But the chief is being too modest: Armed and Famous — must I be its eulogist? — was a show in the best tradition of reality. Its premise (celebs making busts in underclass USA) had that classic we-came-up-with-it-when-we-were-high quality, and every episode was stuffed with accidental Life. Here were the unpurged images of America, and the great lines. Emile the wife beater, railing at his swollen spouse from the back seat of La Toya Jackson’s police cruiser: “I never hit you! No! I pushed you and held you, yes . . . ” Officer Jack Osbourne, son of Ozzy, observing a woman in handcuffs as she took a desperate, wheezing drag off her husband’s cigarette: “It was like a baby bird feeding from its mother.” Always amusing, too, was the way the arrestees, from beneath their various welts, Taserings, and clouds of meth, would manage to recognize their celebrity apprehenders.

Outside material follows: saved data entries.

Simulation summary

Crystal, Space group, Case, Method, Remark, E_vac − EF [eV]
Ba₂InTe₄ (barium indium telluride), "P2₁/m, no. 11", "(100) slab, thickness t = 7.8 Å", r2SCAN+SOC, doubtful, 4.6
Hf-Zr-In compound Hf₂ZrIn₃, "Cmmm, no. 65", "(010) slab, thickness t = 6.6 Å", optB88-vdW, -, 4.1
CaLa₄Te₅ (calcium lanthanum telluride), "I4/mmm, no. 139", "(110) slab, thickness t = 12.7 Å", DFT-PBEsol, -, 3.0
CoSn4, Ccce, "(110) surface, 5.4 Å film", DFT-PBEsol, -, 4.4
ZrTi₃Se₈ (zirconium titanium selenide), -, 2D form, DFT-PBEsol, -, 5.3
Fe-Co-Ni compound FeCoNi₃, "I4mm, no. 107", "(110) slab, thickness t = 3.5 Å", DFT (LDA), -, 4.8
Li₂BaMg₂Si₂ (lithium barium magnesium silicide), "R3̄m, no. 166", "(101̄0) slab, thickness t = 6.5 Å", BLYP, -, 2.2
LaSnO, P4/nmm, "(100) surface, 6.1 Å film", DFT (LDA), -, 2.9
Fe₈N (iron nitride), -, "film, in (101) orientation,, with a thickness of about 8 Å", DFT-r2SCAN, -, 4.8
Ag₂TcBr₆ (silver technetium bromide), -, "Mg_Ag defect in a sheet, 1 of 8 replaced", DFT-r2SCAN, -, 5.9
Zr₂MoN₃ (zirconium molybdenum nitride), "C2/m, no. 12", "(100) slab, thickness t = 11.4 Å", BEEF-vdW, -, 4.0
Mg-Rh-In compound MgRh₂In, "Fm3̄m, no. 225", "(110) slab, thickness t = 8.9 Å", DFT-HSE06, doubtful, 4.3
Ir-Ni compound Ir₃Ni, "P4/mmm, no. 123", "(110) slab, thickness t = 5.7 Å", r2SCAN+rVV10, -, 5.4
SrZnBiSb (strontium zinc bismuth antimonide), "I4/mmm, no. 139", "(100) slab, thickness t = 6.7 Å", DFT-PBEsol, -, 4.0
Sr₄Sb₂N, "I4/mmm, no. 139", "(100) slab, thickness t = 5.0 Å", HISS, -, 3.7
MgNiSi, P4/nmm, "(100) surface, 5.8 Å film", DFT-r2SCAN, -, 4.4
Ag-Al compound Ag₅Al, "P6̄2m, no. 189", "(101̄0) slab, thickness t = 17.1 Å", HSEsol, -, 4.1
ScNiC₂ (scandium nickel carbide), -, "film, in (100) orientation,, with a thickness of about 8 Å", rMS-RPBEl, -, 3.5
V-Sn compound VSn₂, -, "film, in (0001) orientation,, approx. thickness 7 Å, Ge instead of the outermost Sn", DFT-PBEsol, -, 4.4
La-Rh-Au compound La₃RhAu, -, "film, in (110) orientation,, thickness t ≈ 12 Å (ordered-cell indices), Y substitution at the outermost La sites", DFT-r2SCAN, -, 3.1
Hf-Ti-Ni compound HfTiNi₂, -, "film, in (112̄0) orientation,, thickness t ≈ 8 Å (ordered-cell indices), Pt substitution at the outermost Ni sites", DFT-PBEsol, -, 4.2
Ti-Rh compound TiRh₂, "Cmmm, no. 65", "(010) slab, thickness t = 11.8 Å", HISS+SOC, -, 5.0
Ca-La-Ir compound CaLa₂Ir, -, "film, in (112̄0) orientation,, thickness t ≈ 8 Å (ordered-cell indices), Ba substitution at the outermost Ca sites", DFT-HSE06, -, 2.6
Ba₃O₂ (barium oxide), "I4₁md, no. 109", "(110) slab, thickness t = 10.9 Å", DFT-r2SCAN, -, 2.0
La-Y-In compound LaY₃In₂, -, "film, in (110) orientation,, ~9 Å slab cut parallel to {10-10} of the hexagonal parent structure, with Al occupying the outermost In sites", DFT-HSE06, -, 3.5
Sc-Zr-In compound Sc₂ZrIn, "I4/mmm, no. 139", "(100) slab, thickness t = 13.1 Å", DFT-r2SCAN, -, 3.5
Ti-Rh-Cu compound Ti₂Rh₃Cu, "P3̄m1, no. 164", "(101̄0) slab, thickness t = 7.4 Å", r2SCAN+SOC, -, 4.1
Ca-Pd-In-Sn compound Ca₃PdIn₃Sn₂, "P6̄2m, no. 189", "(101̄0) slab, thickness t = 6.5 Å", DFT-PBEsol, -, 3.7
Sc-Hf-Zn compound Sc₅HfZn₆, -, "film, in (010) orientation,, parent-cubic {110} orientation, thickness of about 14 Å, with replacement of the outermost scandium by lutetium", DFT-HSE06, -, 3.7
Mn₂CaNP, "Cmcm, no. 63", "(100) slab, thickness t = 5.3 Å", DFT-r2SCAN, -, 3.4
Ni-Au compound NiAu₃, "P4/mmm, no. 123", "(110) slab, thickness t = 10.2 Å", HSE03, -, 5.1
TaSSe, -, "neutral S vacancy in a sheet, 36-atom cell", optB88-vdW, doubtful, 5.7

One shirtless miscreant, pounced upon by Officer Erik Estrada, tauntingly called him “Mr. Emilio Estevez.” Muncie, Muncie, you fairyland of disgrace, we’re gonna miss you.
Besides, last week’s American Idol was a bore, a whole hour without any singing, just the judges saying no or yes to a long parade of contestants. Cowell teased them with drawn-out double negatives — “You haven’t . . . failed,” “We have decided not . . . to exclude you” — and there was plentiful use of that industrial swooshing sound so beloved of the show’s producers, the noise of someone’s hopes being vacuumed into the abyss, but the suspense was mild at best. Chris Sligh is still in it, the man who said he’d entered the competition because he “wanted to make David Hasselhoff cry.” Sligh, as Jody Rosen has noted in Slate, is “American Idol’s first ironist: if he wins it’ll be like Stephen Colbert becoming president.”
No ironists of any sort are involved in the production of Nashville Star 5 (USA Network, Thursdays, 10 pm). This is proper red-state stuff, pumped straight from the beating heart of the nation: “Get ready, America!”, “If America gives him a chance . . . and I think America will,” “Anything you want to say to America right now?”, “I agree with America.” This being country music, it is expected of each contestant that he or she come hauling some great luggage of experience: tears, strife, an operation, an overcoming. “I like your story, man,” say the judges. In Episode #5, Zac Hacker stole the show with a slow-beating, grief-stained number about his daddy called “If It Wasn’t for the Whisky”: “Daddy had a weakness/He kep’ it on a shelf.” The producers kept a camera on Hacker Sr., the flawed patriarch himself, as he sat in the audience. “He tried to teach me wrong from right/With the backside of his hand.” Mr. Hacker was wearing a black leather jacket with fringed sleeves, and his face was wrenched into a sort of triumphal half-snarl. The camera, shooting upward from knee level, caught the grandeur of his belly and his massed neck flesh. He reared and wallowed in his seat, transported by emotion, and as the song finished — “If it wasn’t for the whisky/Daddy would’ve bin a goo-ood man” — he hoisted himself aloft and gave his son a trembling pair of devil horns. Wild stuff. But wildest of all is Zac’s sister, Angela Hacker, who is also competing and will surely take the prize: she has a rasp in her voice like a chair scraping backward before a bar fight.
Ego Trip’s The (White) Rapper Show (VH1, Mondays, 10 pm) is becoming essential viewing, a laboratory of race relations. Last week, white rappers Jus Rhyme (political) and John Brown (king of the suburbs) had dinner with rap/reggaetón heavyweight N.O.R.E on top of the Empire State Building. Jus arrived for the evening with a black bandana covering one eye and a baseball hat piratically tilted on top. He perched parrot-like on the edge of his seat and squawked about how he worked “with the youth” but would take one drink “out of respect for y’all.” John Brown, whose face never loses its brooding, childlike heaviness, informed his host that he was working with a label called Ghetto Revival. N.O.R.E winced, stroked his chin, and brought the proceedings to a speedy close, fearing perhaps that another five minutes in the company of these clowns would oblige him to throw them over the side of the building.